| What you need to do |
[1] Explain why Tanisha Caldwell came to the police station at about 5:30 a.m., going by the news article about the boy and the police officers.
[2] According to the news article about the boy and the police officers, with which relative was the boy eventually placed?
[3] Please say whether each statement agrees with the news article about the boy and the police officers, answering yes or no and quoting the deciding words: (a) Caldwell was charged with child endangerment. (b) The boy had been found a long way from his home. (c) Hils is the president of the city's police union.

[Given passage — start]

The attention surprised the officers involved as well, who felt they were just doing their job, Nils said.
“(Nastold said) ‘I was just playing with a toy with him, trying to help him nap.’ He doesn’t feel deserving. But it’s just such a positive thing,” said Hils, who serves as the newly-elected president of the Cincinnati Fraternal Order of Police, the city’s police union.
Police said the boy’s mother, 28-year-old Tanisha Caldwell, arrived at the police station about 5:30 a.m. to pick up her son.
She appeared to be intoxicated and allegedly admitted to drinking the night before, officials said.
Caldwell allegedly said the boy had gotten out of the home before. He had been found not far from his home, cops said.
She was arrested and charged with child endangerment, police said.
Caldwell will be arraigned on Wednesday, according to court documents.
The boy was eventually placed with his aunt, Jones said.
He commended his officers, both of whom have been on the force for less than year, for their actions.
“They did go above and beyond,” he said. “I’m not surprised, because police officers nowadays are getting a very bad rap in the media… but in reality, this is more what the average police officer does; these are the types of things they’re doing every day.”
Hils agreed, saying: “This isn’t that uncommon. This is what cops do when they have the opportunity to reach out and help out an innocent kid. This is what they do.”

[Given passage — finish]
[Data provided — start]

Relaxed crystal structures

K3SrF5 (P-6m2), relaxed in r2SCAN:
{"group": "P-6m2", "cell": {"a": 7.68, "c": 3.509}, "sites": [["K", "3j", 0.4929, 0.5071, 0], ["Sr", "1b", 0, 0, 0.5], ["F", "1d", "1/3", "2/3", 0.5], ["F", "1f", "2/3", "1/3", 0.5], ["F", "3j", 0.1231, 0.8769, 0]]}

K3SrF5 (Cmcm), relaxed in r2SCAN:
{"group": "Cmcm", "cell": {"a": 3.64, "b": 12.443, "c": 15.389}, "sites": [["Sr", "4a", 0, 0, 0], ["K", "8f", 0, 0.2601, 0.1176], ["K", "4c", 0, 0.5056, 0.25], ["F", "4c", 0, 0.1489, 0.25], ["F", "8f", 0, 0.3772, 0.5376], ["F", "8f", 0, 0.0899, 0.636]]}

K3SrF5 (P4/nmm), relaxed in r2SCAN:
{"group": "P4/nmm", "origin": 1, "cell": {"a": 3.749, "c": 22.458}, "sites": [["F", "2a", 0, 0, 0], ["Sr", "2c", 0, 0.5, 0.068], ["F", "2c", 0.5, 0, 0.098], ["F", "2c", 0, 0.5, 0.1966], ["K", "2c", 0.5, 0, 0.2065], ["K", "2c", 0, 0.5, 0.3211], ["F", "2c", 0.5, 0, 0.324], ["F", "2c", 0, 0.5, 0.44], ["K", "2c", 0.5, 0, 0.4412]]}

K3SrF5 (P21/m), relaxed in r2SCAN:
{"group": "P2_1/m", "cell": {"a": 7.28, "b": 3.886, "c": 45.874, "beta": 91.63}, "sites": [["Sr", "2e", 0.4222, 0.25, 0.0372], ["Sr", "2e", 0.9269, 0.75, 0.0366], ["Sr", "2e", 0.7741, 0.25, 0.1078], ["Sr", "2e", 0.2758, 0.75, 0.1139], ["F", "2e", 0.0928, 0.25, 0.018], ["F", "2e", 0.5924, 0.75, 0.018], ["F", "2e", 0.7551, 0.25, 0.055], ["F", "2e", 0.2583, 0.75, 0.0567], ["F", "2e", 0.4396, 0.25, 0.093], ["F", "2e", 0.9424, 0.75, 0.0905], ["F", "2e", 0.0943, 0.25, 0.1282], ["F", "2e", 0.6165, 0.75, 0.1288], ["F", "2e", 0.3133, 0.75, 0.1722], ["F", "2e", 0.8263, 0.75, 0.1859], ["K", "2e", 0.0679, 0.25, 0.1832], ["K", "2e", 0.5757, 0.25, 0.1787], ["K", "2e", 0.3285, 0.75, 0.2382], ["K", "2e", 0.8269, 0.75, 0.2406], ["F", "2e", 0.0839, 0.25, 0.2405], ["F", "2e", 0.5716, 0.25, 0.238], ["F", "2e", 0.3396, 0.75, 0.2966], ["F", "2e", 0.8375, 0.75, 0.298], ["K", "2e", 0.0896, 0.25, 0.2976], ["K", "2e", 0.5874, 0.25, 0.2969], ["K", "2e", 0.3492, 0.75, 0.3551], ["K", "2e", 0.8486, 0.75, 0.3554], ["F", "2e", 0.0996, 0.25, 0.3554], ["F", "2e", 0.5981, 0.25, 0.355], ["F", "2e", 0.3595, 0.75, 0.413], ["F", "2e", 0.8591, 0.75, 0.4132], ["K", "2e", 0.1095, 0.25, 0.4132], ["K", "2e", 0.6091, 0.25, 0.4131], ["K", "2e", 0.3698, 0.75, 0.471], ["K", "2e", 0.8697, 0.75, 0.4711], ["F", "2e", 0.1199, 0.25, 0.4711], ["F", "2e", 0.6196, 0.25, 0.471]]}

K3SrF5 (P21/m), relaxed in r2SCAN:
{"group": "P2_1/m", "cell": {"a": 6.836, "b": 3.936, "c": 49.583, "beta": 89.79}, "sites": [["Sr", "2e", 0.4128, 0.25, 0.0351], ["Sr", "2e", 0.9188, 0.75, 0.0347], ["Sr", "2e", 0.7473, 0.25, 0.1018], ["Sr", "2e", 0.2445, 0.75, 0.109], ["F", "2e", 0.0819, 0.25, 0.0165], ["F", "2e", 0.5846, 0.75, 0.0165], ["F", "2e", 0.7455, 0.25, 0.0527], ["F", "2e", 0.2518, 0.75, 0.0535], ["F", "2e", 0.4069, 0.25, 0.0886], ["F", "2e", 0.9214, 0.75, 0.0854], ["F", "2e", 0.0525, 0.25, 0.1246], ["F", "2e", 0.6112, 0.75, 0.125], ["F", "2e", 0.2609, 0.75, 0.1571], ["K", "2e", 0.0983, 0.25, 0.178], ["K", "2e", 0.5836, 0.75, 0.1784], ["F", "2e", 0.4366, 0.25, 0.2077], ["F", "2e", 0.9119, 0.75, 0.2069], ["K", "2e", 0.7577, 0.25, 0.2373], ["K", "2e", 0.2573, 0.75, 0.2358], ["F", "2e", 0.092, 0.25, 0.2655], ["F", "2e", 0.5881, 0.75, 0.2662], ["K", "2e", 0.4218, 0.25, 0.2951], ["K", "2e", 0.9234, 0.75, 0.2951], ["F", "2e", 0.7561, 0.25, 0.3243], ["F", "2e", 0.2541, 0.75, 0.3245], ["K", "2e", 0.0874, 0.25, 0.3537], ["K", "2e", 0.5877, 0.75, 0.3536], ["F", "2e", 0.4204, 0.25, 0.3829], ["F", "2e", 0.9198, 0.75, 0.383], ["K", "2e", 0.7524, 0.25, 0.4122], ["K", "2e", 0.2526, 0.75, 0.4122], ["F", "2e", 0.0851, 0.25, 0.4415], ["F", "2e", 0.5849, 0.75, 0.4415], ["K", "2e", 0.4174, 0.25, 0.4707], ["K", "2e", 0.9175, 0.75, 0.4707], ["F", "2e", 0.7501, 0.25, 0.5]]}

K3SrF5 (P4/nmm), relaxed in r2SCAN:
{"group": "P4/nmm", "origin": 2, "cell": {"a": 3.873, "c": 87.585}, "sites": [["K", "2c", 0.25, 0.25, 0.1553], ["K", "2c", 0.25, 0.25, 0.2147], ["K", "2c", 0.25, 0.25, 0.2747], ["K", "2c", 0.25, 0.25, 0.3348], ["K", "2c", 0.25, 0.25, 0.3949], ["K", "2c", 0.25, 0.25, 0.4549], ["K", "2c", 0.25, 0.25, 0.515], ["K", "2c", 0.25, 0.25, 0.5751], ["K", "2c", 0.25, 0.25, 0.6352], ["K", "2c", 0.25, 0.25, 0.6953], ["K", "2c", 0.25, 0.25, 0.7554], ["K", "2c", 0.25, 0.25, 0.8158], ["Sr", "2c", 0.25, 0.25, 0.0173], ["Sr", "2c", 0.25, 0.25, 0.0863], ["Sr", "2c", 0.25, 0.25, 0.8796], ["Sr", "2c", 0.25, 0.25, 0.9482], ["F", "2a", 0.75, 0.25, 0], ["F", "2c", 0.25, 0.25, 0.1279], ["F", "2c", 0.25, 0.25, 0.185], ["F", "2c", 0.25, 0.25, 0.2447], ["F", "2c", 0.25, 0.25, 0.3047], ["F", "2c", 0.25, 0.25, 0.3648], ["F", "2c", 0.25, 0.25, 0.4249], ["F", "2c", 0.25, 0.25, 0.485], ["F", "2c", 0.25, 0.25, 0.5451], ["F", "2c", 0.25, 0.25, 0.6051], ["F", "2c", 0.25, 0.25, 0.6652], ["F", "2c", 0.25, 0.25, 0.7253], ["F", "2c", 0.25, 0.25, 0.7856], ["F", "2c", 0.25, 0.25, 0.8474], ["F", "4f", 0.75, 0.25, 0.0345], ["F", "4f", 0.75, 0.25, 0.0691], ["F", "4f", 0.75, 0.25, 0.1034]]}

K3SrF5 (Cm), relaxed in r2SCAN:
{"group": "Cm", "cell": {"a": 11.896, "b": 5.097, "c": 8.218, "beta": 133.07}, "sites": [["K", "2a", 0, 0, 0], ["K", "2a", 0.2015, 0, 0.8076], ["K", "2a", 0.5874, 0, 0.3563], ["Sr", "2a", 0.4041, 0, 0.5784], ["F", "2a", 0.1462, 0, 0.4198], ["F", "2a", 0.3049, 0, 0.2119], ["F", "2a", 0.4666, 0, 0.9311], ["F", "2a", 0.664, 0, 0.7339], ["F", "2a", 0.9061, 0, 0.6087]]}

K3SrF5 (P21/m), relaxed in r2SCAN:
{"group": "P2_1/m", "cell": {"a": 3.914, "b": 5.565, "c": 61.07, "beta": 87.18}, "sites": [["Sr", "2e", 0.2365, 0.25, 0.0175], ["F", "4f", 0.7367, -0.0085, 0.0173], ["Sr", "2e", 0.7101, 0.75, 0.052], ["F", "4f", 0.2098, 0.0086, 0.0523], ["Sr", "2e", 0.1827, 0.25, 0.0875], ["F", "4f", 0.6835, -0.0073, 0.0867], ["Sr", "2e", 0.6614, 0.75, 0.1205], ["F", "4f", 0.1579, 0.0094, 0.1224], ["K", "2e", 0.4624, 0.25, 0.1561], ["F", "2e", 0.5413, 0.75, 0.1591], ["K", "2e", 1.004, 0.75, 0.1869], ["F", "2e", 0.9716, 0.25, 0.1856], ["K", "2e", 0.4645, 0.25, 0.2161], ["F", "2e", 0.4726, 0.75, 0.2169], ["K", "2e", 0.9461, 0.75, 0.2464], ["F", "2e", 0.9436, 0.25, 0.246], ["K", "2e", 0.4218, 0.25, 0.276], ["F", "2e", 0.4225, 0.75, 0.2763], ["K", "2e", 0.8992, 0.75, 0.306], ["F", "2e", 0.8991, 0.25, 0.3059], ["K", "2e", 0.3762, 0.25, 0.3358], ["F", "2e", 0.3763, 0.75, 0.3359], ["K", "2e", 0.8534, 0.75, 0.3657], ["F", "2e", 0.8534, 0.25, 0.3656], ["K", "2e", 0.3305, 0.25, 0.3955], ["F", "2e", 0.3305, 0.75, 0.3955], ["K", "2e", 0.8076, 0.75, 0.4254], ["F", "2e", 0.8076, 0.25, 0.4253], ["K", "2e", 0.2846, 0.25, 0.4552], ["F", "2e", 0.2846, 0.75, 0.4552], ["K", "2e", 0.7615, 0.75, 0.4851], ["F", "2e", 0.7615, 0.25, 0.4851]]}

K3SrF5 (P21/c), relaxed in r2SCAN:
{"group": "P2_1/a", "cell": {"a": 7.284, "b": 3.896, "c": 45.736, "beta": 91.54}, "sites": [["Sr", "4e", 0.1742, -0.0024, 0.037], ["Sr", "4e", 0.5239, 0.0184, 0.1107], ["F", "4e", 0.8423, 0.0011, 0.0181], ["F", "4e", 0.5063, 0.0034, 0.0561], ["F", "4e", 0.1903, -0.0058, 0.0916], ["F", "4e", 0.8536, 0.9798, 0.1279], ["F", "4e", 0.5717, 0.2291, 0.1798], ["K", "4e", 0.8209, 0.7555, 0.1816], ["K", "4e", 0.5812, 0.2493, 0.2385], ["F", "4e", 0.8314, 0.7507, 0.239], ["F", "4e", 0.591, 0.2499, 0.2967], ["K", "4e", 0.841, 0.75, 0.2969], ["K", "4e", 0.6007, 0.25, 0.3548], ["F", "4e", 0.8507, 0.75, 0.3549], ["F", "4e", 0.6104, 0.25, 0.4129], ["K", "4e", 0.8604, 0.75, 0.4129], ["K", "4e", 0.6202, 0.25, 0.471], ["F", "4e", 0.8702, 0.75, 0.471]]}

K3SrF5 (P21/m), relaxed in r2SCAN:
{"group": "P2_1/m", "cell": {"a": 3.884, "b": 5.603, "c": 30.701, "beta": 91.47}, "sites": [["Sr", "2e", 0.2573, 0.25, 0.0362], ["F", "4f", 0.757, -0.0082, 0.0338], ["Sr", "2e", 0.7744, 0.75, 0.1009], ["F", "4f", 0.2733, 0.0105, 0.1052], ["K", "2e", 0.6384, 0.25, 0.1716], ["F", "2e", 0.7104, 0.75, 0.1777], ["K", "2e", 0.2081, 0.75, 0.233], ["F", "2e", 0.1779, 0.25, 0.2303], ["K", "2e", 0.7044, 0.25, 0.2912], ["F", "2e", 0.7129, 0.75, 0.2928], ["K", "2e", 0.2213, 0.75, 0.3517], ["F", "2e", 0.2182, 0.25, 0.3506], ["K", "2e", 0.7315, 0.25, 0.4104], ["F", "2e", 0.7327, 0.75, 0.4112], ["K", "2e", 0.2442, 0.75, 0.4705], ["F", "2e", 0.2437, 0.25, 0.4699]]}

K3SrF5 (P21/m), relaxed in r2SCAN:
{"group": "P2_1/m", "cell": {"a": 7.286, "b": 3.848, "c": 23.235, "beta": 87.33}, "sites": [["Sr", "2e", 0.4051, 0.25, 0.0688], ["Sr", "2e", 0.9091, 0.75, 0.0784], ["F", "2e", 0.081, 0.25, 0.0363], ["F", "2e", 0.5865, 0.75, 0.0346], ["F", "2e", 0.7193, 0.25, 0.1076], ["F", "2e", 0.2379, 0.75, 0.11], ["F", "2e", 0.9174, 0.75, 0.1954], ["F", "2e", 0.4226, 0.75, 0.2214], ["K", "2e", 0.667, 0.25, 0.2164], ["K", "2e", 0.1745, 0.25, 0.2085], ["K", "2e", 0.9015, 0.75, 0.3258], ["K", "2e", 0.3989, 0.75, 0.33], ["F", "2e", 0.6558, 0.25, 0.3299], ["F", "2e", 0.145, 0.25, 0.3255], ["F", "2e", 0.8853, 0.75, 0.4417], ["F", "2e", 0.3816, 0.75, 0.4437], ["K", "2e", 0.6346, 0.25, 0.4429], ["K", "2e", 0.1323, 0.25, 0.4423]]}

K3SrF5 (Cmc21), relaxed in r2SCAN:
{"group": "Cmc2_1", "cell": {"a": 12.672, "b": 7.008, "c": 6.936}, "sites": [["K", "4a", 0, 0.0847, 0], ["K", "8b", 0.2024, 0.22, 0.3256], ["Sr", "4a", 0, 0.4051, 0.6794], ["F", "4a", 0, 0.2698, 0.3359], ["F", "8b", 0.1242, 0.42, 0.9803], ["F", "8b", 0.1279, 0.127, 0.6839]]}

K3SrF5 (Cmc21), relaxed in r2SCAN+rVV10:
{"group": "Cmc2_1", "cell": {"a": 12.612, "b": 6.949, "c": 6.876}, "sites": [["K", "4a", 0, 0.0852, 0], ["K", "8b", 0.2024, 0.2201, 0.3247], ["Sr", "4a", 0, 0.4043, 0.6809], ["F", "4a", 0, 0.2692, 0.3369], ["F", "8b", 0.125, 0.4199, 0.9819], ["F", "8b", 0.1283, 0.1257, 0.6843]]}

[Data provided — finish]

| Exercise responses |
[1] She came to the station to pick up her son.

[2] His aunt.

[3]
(a) Yes: "She was arrested and charged with child endangerment"
(b) No: "He had been found not far from his home"
(c) Yes: "the newly-elected president of the Cincinnati Fraternal Order of Police, the city’s police union"